Archives: Virginians Now Bow to a 13-Year-Old Girl in Match

From Dec. 1941, read about the young teen who outshot 73 men.

by posted on July 30, 2020
Audrey Richards American Rifleman 1941 (1)
Originally published in the December 1941 American Rifleman

Miss Audrey Richard, age 13, a Washington, D. C., junior high school student with two years of small bore competition behind her, tried her hand at high powered rifle firing on October 26 at the Quantico, Va. Marine range. The occasion was the largest rifle match of any kind ever held in Virginia and one of the largest big bore events in the east.

Pitted against Miss Richard were 73 other shooters—all men, and many of them shooters long before Audrey was born.

But, Audrey was the uncrowned champ. She won five of the seven matches she was eligible for against competition like that. Starting early in the tourney, sponsored by the Marine Detachment and the Virginia Rifle and Revolver Club, Miss Richard ran off the first two events. She copped the 200 yard slow fire with 93 x 100 and the 300 yard clash with 91 points, Tom Gresham, Lynchburg, and Edward Corey, Charlottesville, beat her at 600, but the youngster followed with a win at 1,000 yards with 48 points.

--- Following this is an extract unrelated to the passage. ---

{"r2SCAN": -0.74, "HSE06": -0.87}, "from the interior of NiSi₂": {"r2SCAN": -1.29, "HSE06": -1.27}}, "electron_barrier_shift_eV": {"r2SCAN": -0.03, "HSE06": -0.06}, "lowest_site_at_the_interface": {"relaxed_in": "r2SCAN", "place": "the second atomic layer of Si", "sort": "in place of Si", "height_over_the_boundary_A": -2.1, "neighbours": "3 Si at 1.81 to 1.83 Å", "replaces_atom": 71, "moved_off_that_site_A": 0.5, "largest_move_of_another_atom_A": 1.1}, "partition_energy_eV": {"inside NiSi₂ less inside Si": {"r2SCAN": 0.55, "HSE06": 0.4}}, "barriers_eV": {"r2SCAN": {"clean": {"for electrons": 0.53, "for holes": 0.25}, "doped": {"for electrons": 0.5, "for holes": 0.28}}, "HSE06": {"clean": {"for electrons": 0.71, "for holes": 0.44}, "doped": {"for electrons": 0.65, "for holes": 0.5}}}, "over_all_sorts_of_site_in_r2SCAN": {"lowest_sort": {"at the interface": "as an interstitial", "inside Si": "as an interstitial", "inside NiSi₂": "as an interstitial"}, "segregation_energy_eV": {"from the interior of Si": -0.82, "from the interior of NiSi₂": -0.95}, "electron_barrier_shift_eV": -0.13}, "sites": [{"relaxed_in": "r2SCAN", "place": "the interior of Si", "sort": "as an interstitial", "height_over_the_boundary_A": -16.3, "neighbours": "3 Si at 1.72 to 1.77 Å", "largest_move_of_another_atom_A": 0.7, "counts_as_the_interface": false, "energy_eV": {"r2SCAN": 0.49}, "raises_the_upper_ends_levels_against_the_lowers_by_eV": {"r2SCAN": 0.34}}, {"relaxed_in": "r2SCAN", "place": "the interior of Si", "sort": "in place of Si", "height_over_the_boundary_A": -14.7, "neighbours": "3 Si at 1.83 to 1.86 Å", "replaces_atom": 36, "moved_off_that_site_A": 0.5, "moment_muB": {"r2SCAN": 0.9}, "counts_as_the_interface": false, "energy_eV": {"r2SCAN": 0.74, "HSE06": 0.87}}, {"relaxed_in": "r2SCAN", "place": "the sixth atomic layer of Si", "sort": "in place of Si", "height_over_the_boundary_A": -8.4, "neighbours": "3 Si at 1.82 to 1.86 Å", "replaces_atom": 40, "moved_off_that_site_A": 0.5, "moment_muB": {"r2SCAN": 0.8}, "counts_as_the_interface": false, "energy_eV": {"r2SCAN": 0.73}}, {"relaxed_in": "r2SCAN", "place": "the third atomic layer of Si", "sort": "in place of Si", "height_over_the_boundary_A": -4.2, "neighbours": "3 Si at 1.82 to 1.85 Å", "replaces_atom": 70, "moved_off_that_site_A": 0.5, "moment_muB": {"r2SCAN": 0.9}, "counts_as_the_interface": true, "energy_eV": {"r2SCAN": 0.75, "HSE06": 0.87}, "electron_barrier_shift_eV": {"r2SCAN": -0.01, "HSE06": -0.01}}, {"relaxed_in": "r2SCAN", "place": "the second atomic layer of Si", "sort": "in place of Si", "height_over_the_boundary_A": -2.1, "neighbours": "3 Si at 1.81 to 1.83 Å", "replaces_atom": 71, "moved_off_that_site_A": 0.5, "largest_move_of_another_atom_A": 1.1, "counts_as_the_interface": true, "energy_eV": {"r2SCAN": 0.0, "HSE06": 0.0}, "electron_barrier_shift_eV": {"r2SCAN": -0.03, "HSE06": -0.06}}, {"relaxed_in": "r2SCAN", "place": "the second atomic layer of Si", "sort": "in place of Si", "height_over_the_boundary_A": -2.0, "neighbours": "4 Si at 1.90 to 2.16 Å", "replaces_atom": 71, "counts_as_the_interface": true, "energy_eV": {"r2SCAN": 0.66}, "electron_barrier_shift_eV": {"r2SCAN": -0.18}}, {"relaxed_in": "r2SCAN", "place": "the first atomic layer of Si", "sort": "in place of Si", "height_over_the_boundary_A": -1.2, "neighbours": "4 Si at 1.99 to 2.07 Å", "replaces_atom": 72, "counts_as_the_interface": true, "energy_eV": {"r2SCAN": 0.78}, "electron_barrier_shift_eV": {"r2SCAN": -0.16}}, {"relaxed_in": "r2SCAN", "place": "the first atomic layer of Si", "sort": "in place of Si", "height_over_the_boundary_A": -1.0, "neighbours": "3 Si at 1.84 to 1.86 Å", "replaces_atom": 72, "moved_off_that_site_A": 0.5, "counts_as_the_interface": true, "energy_eV": {"r2SCAN": 0.72}, "electron_barrier_shift_eV": {"r2SCAN": -0.13}}, {"relaxed_in": "r2SCAN", "place": "the interface", "sort": "as an interstitial", "height_over_the_boundary_A": -0.5, "neighbours": "3 Si at 1.72 to 1.73 Å", "largest_move_of_another_atom_A": 0.9, "counts_as_the_interface": true, "energy_eV": {"r2SCAN": -0.34, "HSE06": -0.36}, "electron_barrier_shift_eV": {"r2SCAN": -0.13, "HSE06": -0.15}}, {"relaxed_in": "r2SCAN", "place": "the interior of NiSi₂", "sort": "as an interstitial", "height_over_the_boundary_A": 6.8, "neighbours": "2 Si at 1.67 Å and 1 Ni at 1.85 Å", "counts_as_the_interface": false, "energy_eV": {"r2SCAN": 0.61}}, {"relaxed_in": "r2SCAN", "place": "the interior of NiSi₂", "sort": "in place of Si", "height_over_the_boundary_A": 7.4, "neighbours": "2 Si at 1.75 to 1.78 Å and 2 Ni at 2.04 to 2.23 Å", "replaces_atom": 92, "moved_off_that_site_A": 1.1, "counts_as_the_interface": false, "energy_eV": {"r2SCAN": 1.4}}, {"relaxed_in": "r2SCAN", "place": "the interior of NiSi₂", "sort": "in place of Ni", "height_over_the_boundary_A": 7.8, "neighbours": "3 Si at 1.71 to 1.75 Å", "replaces_atom": 113, "moved_off_that_site_A": 1.4, "counts_as_the_interface": false, "energy_eV": {"r2SCAN": 0.69}}, {"relaxed_in": "r2SCAN", "place": "the interior of NiSi₂", "sort": "in place of Si", "height_over_the_boundary_A": 9.4, "neighbours": "2 Si at 1.72 to 1.76 Å and 2 Ni at 2.05 to 2.09 Å", "replaces_atom": 115, "moved_off_that_site_A": 1.2, "largest_move_of_another_atom_A": 0.8, "counts_as_the_interface": false, "energy_eV": {"r2SCAN": 1.29, "HSE06": 1.27}}], "change_in_an_electrons_potential_energy": {"about": "In r²SCAN, with the dopant on that lowest site: the median over the other atoms in slices of 4 Å, against the deep atoms of Si.", "height_over_the_boundary_A": [-30, -27, -22, -17, -14, -10, -6, -2, 2, 6, 10, 14], "eV": [0.0, 0.0, 0.0, 0.0, 0.0, 0.01, 0.03, -0.12, -0.07, 0.0, 0.03, 0.03]}, "structures": {"about": "Cartesian positions in Å, both relaxed in r²SCAN. The doped one has the lowest site at the interface, and began from PET-MAD's relaxed structure. Atoms count from 1.", "cell": [[7.6993, 0.0, 0.0], [-3.8496, 6.6678, 0.0], [0.0, 0.0, 59.6805]], "boundary_z": 38.21, "held_atoms": [1, 2, 8, 9, 15, 16, 22, 23, 29, 30, 31, 32, 117, 119, 120, 125, 127, 128, 133, 135, 136, 141, 143, 144], "clean": ["Si -1.917 3.330 7.995", "Si 0.008 4.442 8.755", "Si 0.009 4.441 11.109", "Si 1.934 5.553 11.896", "Si 1.935 5.552 14.252", "Si -3.840 6.664 15.038", "Si -3.839 6.663 17.395", "Si -3.842 6.665 7.995", "Si 1.932 1.108 8.755", "Si 1.934 1.107 11.109", "Si 3.859 2.219 11.896", "Si 3.860 2.219 14.252", "Si -1.915 3.330 15.038", "Si -1.914 3.330 17.395", "Si 1.932 3.331 7.995", "Si 3.857 4.442 8.754", "Si 3.859 4.441 11.109", "Si -1.916 5.553 11.896", "Si -1.915 5.552 14.252", "Si 0.010 6.664 15.038", "Si 0.011 6.664 17.395", "Si 0.008 6.664 7.995", "Si 5.782 1.108 8.755", "Si 5.784 1.107 11.109", "Si 0.009 2.219 11.896", "Si 0.010 2.218 14.252", "Si 1.935 3.330 15.038", "Si 1.936 3.330 17.395", "H -1.917 3.330 6.500", "H -3.842 6.665 6.500", "H 1.932 3.330 6.500", "H 0.008 6.664 6.500", "Si 1.935 1.107 18.181", "Si 1.936 1.107 20.538", "Si 3.861 2.218 21.324", "Si 3.862 2.218 23.681", "Si -1.913 3.329 24.467", "Si -1.912 3.329 26.825", "Si 0.013 4.441 27.611", "Si 0.014 4.440 29.968", "Si 1.938 5.552 30.753", "Si 0.011 4.441 18.181", "Si 0.012 4.441 20.538", "Si 1.936 5.552 21.324", "Si 1.937 5.552 23.681", "Si -3.837 6.663 24.467", "Si -3.837 6.663 26.825", "Si 1.937 1.107 27.610", "Si 1.939 1.106 29.968", "Si 3.863 2.218 30.753", "Si 5.785 1.107 18.181", "Si 5.786 1.107 20.538", "Si 0.011 2.218 21.324", "Si 0.012 2.218 23.681", "Si 1.937 3.329 24.467", "Si 1.938 3.329 26.825", "Si 3.862 4.441 27.610", "Si 3.863 4.440 29.968", "Si -1.912 5.552 30.753", "Si 3.860 4.441 18.181", "Si 3.861 4.441 20.538", "Si -1.914 5.552 21.324", "Si -1.912 5.552 23.681", "Si 0.012 6.663 24.467", "Si 0.013 6.663 26.825", "Si 5.787 1.107 27.610", "Si 5.788 1.106 29.968", "Si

Dale Duncan, Washington, won the 200 standing with a good 47 score, while Hugh Riley, Arlington, and Gresham split the rapid fire tests at 200 and 300 yards.

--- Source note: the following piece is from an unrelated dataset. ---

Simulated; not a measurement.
{"formula": "Ta5Tc4Os", "space_group": "P4/mmm", "property": "electric field gradients and quadrupole couplings", "method": {"name": "r²SCAN", "program": "dft", "known_error": "In our tests on 74 crystals, 83 quadrupole couplings of various elements lay typically 10% from the measured ones, and within 25% four times in five, though small ones can be far off."}, "notes": ["The gradients are for atoms at rest. Vzz is the tensor's principal value of largest size. A coupling is the size of eQVzz/h, for the isotope's tabulated quadrupole moment Q (Stone, IAEA, INDC(NDS)-0833, 2021). A site's number counts its element's sites in the structure's order. The gradients are calculated with harder PAW data than usual, which can change the gradients at elements other than Os by about a tenth.", "Spin–orbit coupling is left out, which can move the gradients at and beside Ta and Os. In our tests it moved some heavy elements' by next to nothing, and Bi's in Bi₂Se₃ by over half."], "values": {"sites": {"Ta1": {"Vzz_1e21_V_per_m2": -0.77, "asymmetry": 0.0, "isotope": "181Ta", "quadrupole_coupling_size_MHz": 59.2, "highest_NQR_line_MHz": 12.7}, "Ta2": {"Vzz_1e21_V_per_m2": -0.74, "asymmetry": 0.0, "isotope": "181Ta", "quadrupole_coupling_size_MHz": 56.5, "highest_NQR_line_MHz": 12.1}, "Ta3": {"Vzz_1e21_V_per_m2": 2.26, "asymmetry": 0.0, "isotope": "181Ta", "quadrupole_coupling_size_MHz": 173, "highest_NQR_line_MHz": 37.2}, "Tc1": {"Vzz_1e21_V_per_m2": null}, "Tc2": {"Vzz_1e21_V_per_m2": 2.46, "asymmetry": 0.0, "isotope": "99Tc", "quadrupole_coupling_size_MHz": 7.67, "highest_NQR_line_MHz": 1.28}}}, "structure": {"cell": {"a": 3.169, "c": 15.87}, "sites": [["Ta", "1a", 0, 0, 0], ["Ta", "2g", 0, 0, 0.1991], ["Ta", "2g", 0, 0, 0.3972], ["Tc", "2h", 0.5, 0.5, 0.1001], ["Tc", "2h", 0.5, 0.5, 0.3007], ["Os", "1d", 0.5, 0.5, 0.5]], "relaxed_in": "r²SCAN", "starting_structure": "a calculated one from the Open Quantum Materials Database"}, "ground_state": {"method": "r²SCAN", "program": "dft", "energy_above_hull_meV_per_atom": 17, "magnetic_order": "none"}, "notes_on_the_results": {"notes": ["In 10²¹ V/m², Vzz comes out as +0.66 (asymmetry 0.00) at Tc1. That isn't given as a value, since it changes much with the k-points.", "By Löwdin's projections, Os's d orbitals hold 7.00 electrons, and dxy + dx²−y² − (dxz + dyz)/2 − dz² is −0.02, with z along the axis of Vzz. These counts move charge from anions to cations, so they compare only between sites with like neighbours, and to about 0.03 electron. A positive imbalance makes Vzz more positive, but uneven p orbitals, which aren't counted, often outweigh it.", "At Ta1, Ta2, Ta3 and Tc2, a coarser mesh of k-points may change the gradient by up to a quarter, or by 0.04 × 10²¹ V/m² where it is small."]}, "run_times": {"this_property": ["r²SCAN single point with electric field gradients (10 atoms, 2,592 k-points, 800 eV cutoff): 46 s on 16 vCPUs (AMD EPYC).", "r²SCAN single point with electric field gradients (10 atoms, 1,176 k-points, 800 eV cutoff): 2.5 min on 4 vCPUs (Intel Xeon).", "r²SCAN single point (10 atoms, 576 k-points): 46 s on 4 vCPUs (Intel Xeon).", "Together these used 25 vCPU-minutes."]}}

Audrey's crowning triumph came in the slow fire aggregate which she won by 21 points over Corey. She had 316 points.

Third in the slow fire aggregate, Everett Harris, Arlington, who hadn't won a match all day, made off with the Virginia Military Rifle Championship with 225, three points over W. Philbrick, of Portsmouth.

In the four man team match, which was an aggregate of five individual matches, Company 104, Virginia Protective Force, Fredericksburg, copped the Virginia Military Team Championship with a 939 total.

Miss Richard's fifth first place medal was in the women's aggregate.

She is the daughter of Marine Gunner Frank M, Richard, of Quantico, who—along with those 73 mere male competitors—thinks she might get somewhere in this shooting game.